Corec

Corec is a flexible and configurable framework designed for context-aware recommenders. It includes several object-oriented modules aimed at simplifying recommendation generation and metric evaluation.

The recommendation module supports Elliot-based models for non-contextual recommendations, and RecBole-based models and several library-specific contextual heuristic models for context-aware predictions. The evaluation module allows you to compute various metrics from prediction files, which can either be generated by the recommendation module or externally. It includes support for metrics from the Ranx library, along with some custom Corec contextual metrics.

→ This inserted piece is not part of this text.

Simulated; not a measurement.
{"formula": "TaMnIrGa", "space_group": "F-43m", "property": "Bader charges", "method": {"name": "r²SCAN, with Bader's analysis of the density", "program": "our DFT code", "known_error": "In our tests on over 100 crystals, our DFT code's and VASP's mean charges of an element differed by 0.01 e in the median, and by about 0.3 e at most, in perchlorates, where our DFT code's match a calculation with all the electrons."}, "notes": ["A Bader charge is not an oxidation state: in a salt it's usually smaller, and in an alloy it also counts how the atoms share the space.", "Our own script averages the atoms' charges, and gives any maximum of the density on a bond between two like atoms of a non-metal or metalloid to those atoms.", "The values leave out spin–orbit coupling.", "The remaining notes are on the crystal's structure and ground state.", "In an intermetallic compound, boride, carbide or silicide of a transition metal, the gap in r²SCAN can be too wide as well as too narrow."], "structure": {"cell": {"a": 6.085}, "sites": [["Ta", "4a", 0, 0, 0], ["Mn", "4c", 0.25, 0.25, 0.25], ["Ir", "4d", 0.75, 0.75, 0.75], ["Ga", "4b", 0.5, 0.5, 0.5]], "relaxed_in": "r²SCAN", "starting_structure": "a calculated one from the Open Quantum Materials Database"}, "values": {"mean_charges_e": {"Ta": 1.35, "Mn": -0.02, "Ir": -1.72, "Ga": 0.39}, "mean_basin_volumes_Å3": {"Ta": 12.6, "Mn": 12.0, "Ir": 20.2, "Ga": 11.6}}, "ground_state": {"method": "r²SCAN", "program": "our DFT code", "energy_above_hull_meV_per_atom": 75, "magnetic_order": "none"}, "run_times": {"this_property": ["Our DFT code, r²SCAN single point with Bader charges (4 atoms, 9×9×9 k-mesh): 15 s on 4 vCPUs (AMD EPYC)."]}}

It is important to note that Corec is part of a final degree project, and its goal is to provide a solid framework structure that allows users to easily extend the library with their own recommenders and metrics, making it a flexible foundation for further development.

Corec Modules List 🔍

Below is a complete list of the currently available classes in Corec. In the repository code, you can find the specific descriptions of the attributes, methods, and behavior of each module.

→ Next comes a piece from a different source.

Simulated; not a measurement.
{"step": "Ir(Me-amd)* + H* → Ir* + HMe-amd*", "abbreviations": {"HMe-amd": "N,N'-dimethylacetamidine, C4H10N2", "Me-amd": "N,N'-dimethylacetamidinate, C4H9N2"}, "face": "IrAl(110)", "about": "Part of a network of reactions for the thermal atomic layer deposition of IrAl on itself. The slab was cut from the crystal at rev-vdW-DF2's lattice (a = 3.006 Å), and is 6.5 Å thick, with its lowest 50% of atoms held and Al and Ir outermost. In rev-vdW-DF2 it had the lowest surface energy, by only 1 to 3%, of 8 endings of 5 low-index faces that aren't polar, each in its smallest cell, at chemical potentials midway between those of the film's equilibria with its two neighbouring solids. In rev-vdW-DF2's tests of this slab with Cl, CO and an adatom, a finer k-mesh than the energies' moved an energy of adsorption by up to 0.04 eV (2.2%), a wider cell (where the site was the same) by 0.02 eV (1.0%), and more held layers by 0.08 eV (4.1%), where the percentages are of those energies' mean size.", "method": "Plane-wave PAW DFT in our DFT code. rev-vdW-DF2 made the structures and vibrations, from starts that learned potentials proposed, and r²SCAN+rVV10, optB88-vdW and RPBE are single points on those structures. optB88-vdW is close kin to rev-vdW-DF2, so their agreement shows little, and RPBE has no dispersion, so it binds large fragments too weakly. A star marks what is adsorbed. Each fragment is alone in its cell on a clean face, where a film that grows is crowded and rough. Energies are electronic, with no zero-point energy unless they say so. The slab is Al32Ir32, with its lowest 32 atoms held, in a cell of 1.02 nm² by 25 Å, with a dipole correction. Its k-mesh is 2×2 shifted for structures and 3×3 for energies, which are extrapolated from a Gaussian smearing of 0.2 eV. Each energy had a search for lower electronic states. rev-vdW-DF2's also tested for a magnet, and the other methods have spin only where it found one. Reactants and products are each at their lowest found, and apart, from runs that aren't among those timed here. Atoms count as bonded within 1.22 times the sum of their covalent radii plus 0.1 Å, and hollows of different stacking aren't told apart.", "search": "The learned potential PET-MAD began 64 scans, and refined the lowest, which it also tried at 24 other places. Another learned potential climbed from 32 copies of the lowest tops. DFT tried 2 of the lowest paths, and a lower one may exist. Moves between sites and conformers are taken to be faster than the step. One calculator jumped between all these structures, which is the likely cause of any warning on its trajectory's energy.", "known_errors": ["Against 15 barriers of small molecules on Ru, Rh, Ir and NiAl, derived from measurements (three are those of functionals that match molecular beams, one of them RPBE), the mean absolute error was 0.41 eV (46% of the mean size) in rev-vdW-DF2, 0.50 (55%) in r²SCAN+rVV10, 0.35 (39%) in optB88-vdW and 0.16 (18%) in RPBE. On average rev-vdW-DF2 put the 7 from the gas 0.56 eV (77%) too low, the 5 splittings on the surface 0.29 eV (31%) too low and the 3 recombinations 0.28 eV (22%) too high. In rev-vdW-DF2, 29 differences between them of over 0.2 eV (0.87 on average) were 58% off, and 86% had the right sign. So rev-vdW-DF2 missed our pass mark (0.2 eV and 25%, with differences under 50% off and 85% right in sign). RPBE met it. Trends between faces are barely tested. No measured case had a halogen, a precursor or a large ligand, or was on Mo or a silicide.", "In all 26 whole reactions that were checked against tabulated enthalpies (of metal halides, carbonyls and RuO₄), all four methods put the way from the gaseous precursor to the film too far uphill, by a mean 1.6 to 1.9 eV a molecule (47% to 57% of the mean size). Their spread doesn't show this error, and how it's shared among the steps is unknown.", "A random 162 steps were searched again on PET-MAD alone, about three times as hard and from another seed. In rev-vdW-DF2 its top was over 0.1 eV lower (about 14% of a typical barrier) in 24, and that much higher in 11. Only 10 of the lower ones were converged saddles that lead to the products, and those were at most 0.5 eV lower.", "As a test of the program alone, VASP made r²SCAN+rVV10 single points on the same structures for 83 steps of smaller fragments without spin. Its barriers differed from our DFT code's by a mean 0.003 eV (0.5% of their mean size), and by at most 0.01."], "outcome": "The top is a saddle that was converged on DFT's forces, with a negative curvature along its mode. DFT relaxations from its two sides gave the structures before and after it.", "top_above_the_reactants_eV": {"rev-vdW-DF2": 1.33, "r²SCAN+rVV10": 1.51, "optB88-vdW": 1.24, "RPBE": 1.69, "range": "0.45 eV, 31% of their mean size (0.27 eV without RPBE)"}, "reaction_energy_eV": {"rev-vdW-DF2": 0.6, "r²SCAN+rVV10": 0.72, "optB88-vdW": 0.56, "RPBE": 1.28, "range": "0.72 eV, 91% of their mean size (0.16 eV without RPBE)", "signs": "agree"}, "rates": {"about": "By transition-state theory, at kT/h over the highest in free energy of the top and the two sides, with no tunnelling, diffusion or count of equivalent paths. Where two fragments meet, a constant is per site, and is to be multiplied by both coverages. The adsorbate's atoms vibrate harmonically on a rigid slab, with imaginary modes and those under 50 cm⁻¹ raised to that, which understates the entropy of what is loosely bound.", "°C": [200, 300, 400], "forward": {"rev-vdW-DF2_zero_point_change_to_the_top_eV": -0.02, "rev-vdW-DF2_prefactor_over_the_top_at_300_°C_per_s": "8.9e+10", "log10_rate_constant_per_s": {"rev-vdW-DF2": [-2.9, -0.5, 1.2], "r²SCAN+rVV10": [-4.9, -2.2, -0.2], "optB88-vdW": [-2.0, 0.2, 1.8], "RPBE": [-6.7, -3.7, -1.5], "range": [4.7, 3.9, 3.3], "range_without_RPBE": [2.9, 2.4, 2.0]}}, "backward": {"rev-vdW-DF2_zero_point_change_to_the_top_eV": -0.2, "rev-vdW-DF2_prefactor_over_the_top_at_300_°C_per_s": "1.4e+14", "log10_rate_constant_per_s": {"rev-vdW-DF2": [8.4, 9.5, 10.3], "r²SCAN+rVV10": [7.7, 8.9, 9.8], "optB88-vdW": [8.9, 9.9, 10.6], "RPBE": [11.9, 12.4, 12.7], "range": [4.2, 3.5, 2.9], "range_without_RPBE": [1.2, 1.0, 0.8]}}}, "in_rev-vdW-DF2": {"apart": {"Ir(Me-amd)*": "Ir to 2 Al and 2 Ir", "H*": "H to 1 Ir", "Ir*": "Ir to 2 Al and 2 Ir", "HMe-amd*": "N to 1 Al and 1 Ir; C to 1 Ir; N to 1 Al"}, "along_the_path": {"before": {"eV_against_the_top_on_the_structures_mesh": -0.44, "parting_Ir1–N6_Å": 2.0, "forming_N6–H17_Å": 3.1, "bonded": "Ir to 2 Al and 2 Ir; N to 1 Al; H to 1 Ir"}, "top": {"eV_against_the_top_on_the_structures_mesh": 0.0, "parting_Ir1–N6_Å": 2.2, "forming_N6–H17_Å": 1.5, "bonded": "Ir to 2 Al and 2 Ir; N to 1 Al; H to 1 Ir"}, "after": {"eV_against_the_top_on_the_structures_mesh": -0.52, "parting_Ir1–N6_Å": 3.66, "forming_N6–H17_Å": 1.04, "bonded": "Ir to 2 Al and 2 Ir; N to 1 Al"}}, "at_the_top": {"bonds_to_the_slab_Å": {"Ir1–Al(s)": [2.31, 2.44], "Ir1–Ir(s)": [2.59, 2.9], "N12–Al(s)": [2.03], "H17–Ir(s)": [1.77]}, "own_bonds_Å": {"Ir1–N6": 2.2, "C2–N6": 1.47, "N6–C7": 1.38, "C7–C8": 1.51, "C7–N12": 1.32, "N12–C13": 1.47}, "bader_charge_e": -1.29, "bader_charges_e": {"Ir1": -0.9, "C2": 0.3, "N6": -0.99, "C7": 0.98, "C8": 0.01, "N12": -1.3, "C13": 0.3}, "work_function_eV": {"clean": 5.22, "with_it": 3.71}, "d_band_centre_of_the_bonded_atoms_when_clean_eV": -1.69, "largest_move_of_a_slab_atom_Å": 0.51, "wavenumbers_cm-1": "686i 53 70 89 98 116 130 138 151 194 201 205 212 285 331 390 410 516 575 613 791 877 930 986 1006 1023 1075 1089 1100 1114 1131 1296 1344 1379 1396 1412 1423 1425 1433 1444 1448 1492 2903 2905 2947 2967 2971 2982 2983 2999 3068", "structure_Å": "Ir1 0.00 0.00 1.53; C2 -2.35 0.42 3.35; H3 -2.63 1.22 2.65; H4 -3.24 0.11 3.91; H5 -1.60 0.83 4.05; N6 -1.82 -0.70 2.54; C7 -1.81 -1.94 3.14; C8 -1.51 -2.03 4.62; H9 -2.38 -2.38 5.19; H10 -0.70 -2.76 4.79; H11 -1.19 -1.06 5.02; N12 -2.05 -3.04 2.44; C13 -1.95 -4.32 3.15; H14 -2.19 -5.13 2.44; H15 -0.93 -4.51 3.51; H16 -2.65 -4.37 3.99; H17 -2.72 -0.87 1.35; Al(s) 0.95 1.71 0.07; Al(s) -1.00 -1.03 -0.28; Ir(s) -1.72 1.55 -0.20; Ir(s) 1.74 -0.92 -0.16; Al(s) -2.58 -3.26 0.50; Ir(s) -3.53 -0.91 -0.22"}}, "run_times": ["a search for a fragment's poses with the learned potential PET-MAD (80 atoms): 795 s on 16 vCPUs (Intel Xeon).", "a search for a step's saddles with the learned potential PET-MAD (81 atoms): 2,685 s on 16 vCPUs (AMD EPYC).", "rev-vdW-DF2 search for a saddle and its ends in our DFT code, with the learned potential PET-MAD choosing the steps (81 atoms): 569 s on 16 vCPUs (AMD EPYC).", "rev-vdW-DF2 relaxation of a slab in our DFT code (64 atoms): 18 s on 16 vCPUs (AMD EPYC).", "rev-vdW-DF2 single point on a slab in our DFT code, with a search for lower electronic states, 3 runs (64 to 81 atoms): 13 to 213 s each on 16 vCPUs (AMD EPYC).", "r²SCAN+rVV10 single point on a slab in our DFT code, with a search for lower electronic states, 2 runs (64 to 81 atoms): 79 to 103 s each on 16 vCPUs (AMD EPYC).", "optB88-vdW single point on a slab in our DFT code, with a search for lower electronic states, 2 runs (64 to 81 atoms): 30 to 56 s each on 16 vCPUs (AMD EPYC, Intel Xeon).", "RPBE single point on a slab in our DFT code, with a search for lower electronic states, 2 runs (64 to 81 atoms): 19 to 100 s each on 16 vCPUs (AMD EPYC, Intel Xeon).", "searches for saddles and their ends with a learned potential, and not DFT (81 atoms): 7 s on one shared H100.", "rev-vdW-DF2 force constants of an adsorbate by finite differences in our DFT code, 3 runs (81 atoms): 392 to 899 s each on 16 vCPUs (AMD EPYC, Intel Xeon)."]}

Integrated recommenders	Heuristic recommenders	Evaluation	Postfiltering
`ElliotRec`	`ContextPopRec`	`QrelsGenerator`	`Postfilter`
`RecBoleRec`	`ContextRandomRec`	`RunGenerator`
	`ContextSatisfactionRec`	`MetricGenerator`
		`Evaluator`

👀: In case you want to implement your own recommender, you might find it helpful to use BaseRec as your parent class.

Installation 💻

To install Corec, simply use pip:

pip install corec

If you want to use the evaluation module, then run:

pip install corec[evaluator]

👀: If you plan to use any integrated recommender, please remember to download the necessary extra packages.

Data Structure 📁

Dataset Input Format

Corec assumes the following structure for the input datasets:

Training Set: A file containing training data for recommender model training.
Test Set: A file containing test data for generating recommendations.
Optional Validation Set: An optional file for validation during model training or evaluation.

Each dataset should have the following columns:

User ID: A column representing the unique identifier for each user (either str or int).
Item ID: A column representing the unique identifier for each item (either str or int).
Rating: A column representing the rating given by the user (usually a float).
Context Columns: Additional columns representing the context for each recommendation (all int).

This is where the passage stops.